So if i wrote a piece every time a former giant B2B print title closes - this would be a weekly update, but i can't let this one pass without mention. I started my career on its arch rival Computing magazine (and eventually became publisher). Both titles ran 100+pages of job ads every week - ratecard £10K a page - Yield about £5K. Lovely money!!
But please allow me a little personal reminiscence as the memories flood back.
The most important meeting of my career thus far was when i was publisher of Computing and was with European MD of VNU its owner - i had to present a 5 year plan (5 years!!!! who does that anymore) for the title. And had prepared 56 slide(56 slides, i know...) masterpiece full of research, plans, spin offs. Unfortunately Slide 5 was the projected recruitment ad revenue for next 5 years which resembled a ski jump without the little lift at the end. We never got to the other 51 slides. As i showed him that £20 million of revenue was not and could not be made up (i was not responsible for online). To paraphrase the Labour manifesto of 1983 , it was the longest career suicide note in history. My stratospheric rise in company suddenly halted and i think i resigned about 4 months later without a job to go to and joined 33, and a few years later set up UK's first digital ad agency.

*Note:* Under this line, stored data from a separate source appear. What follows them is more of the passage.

{"formula": "Cr2AlC(10-10) [P63/mmc]/GdNbO4(110) [C2/c] contact, coincidence cell 3", "xc": "ML-r2SCAN+rVV10 with HSE06 band edges", "remark": "this method failed a lab check; 4f levels left out", "barrier height ΦBn [eV]": 1.43}
{"formula": "Imm2 Cu2SnTe3(010) on P63/mmc BaAgP(10-10)", "xc": "ML-r2SCAN+rVV10 with HSE06 band edges", "remark": "this method failed a lab check", "barrier height ΦBn [eV]": 0.77}
{"formula": "NiS(02-21) [R3m]/InGaAs2(112) [P-4m2] [zincblende (110)] contact", "xc": "ML-r2SCAN+rVV10 with HSE06 band edges", "remark": "this method failed a lab check", "barrier height ΦBn [eV]": 0.21}
{"formula": "TaAs(001) [I41md]/SrO(100) [Fm-3m] contact", "xc": "ML-r2SCAN+rVV10 with HSE06 band edges", "remark": "this method failed a lab check", "barrier height ΦBn [eV]": 0.46}
{"formula": "Im-3m Ta(110) on R-3c InF3(10-14)", "xc": "ML-r2SCAN+rVV10 with HSE06 band edges", "remark": "this method failed a lab check", "barrier height ΦBn [eV]": 0.56}
{"formula": "Fe(110) [Im-3m]/BaTiO3(110) [P4mm] contact", "xc": "ML-r2SCAN+rVV10 with HSE06 band edges", "remark": "this method failed a lab check", "barrier height ΦBn [eV]": 0.04}
{"formula": "Nb5Si3(110) [I4/mcm]/AgGaS2(110) [I-42d] contact", "xc": "ML-r2SCAN+rVV10 with HSE06 band edges", "remark": "this method failed a lab check", "barrier height ΦBn [eV]": 0.67}
{"formula": "TaN(11-20) [P-6m2]/Cu2CdSiTe4(001) [I-42m] contact", "xc": "ML-r2SCAN+rVV10 with HSE06 band edges", "remark": "this method failed a lab check", "barrier height ΦBn [eV]": 0.69}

I am not sure if you had told me then that CW print would close within 10 years - not even i would have believed you but this industry transformation seems to be getting faster and faster. And the thing is - it is so difficult for those inside the establishment media to see it or more importantly to react to it, its such a potentially horrible scenario that it leads to inertia with brief bouts of panic thrown in. And i think that point still applies to many media owners out there now.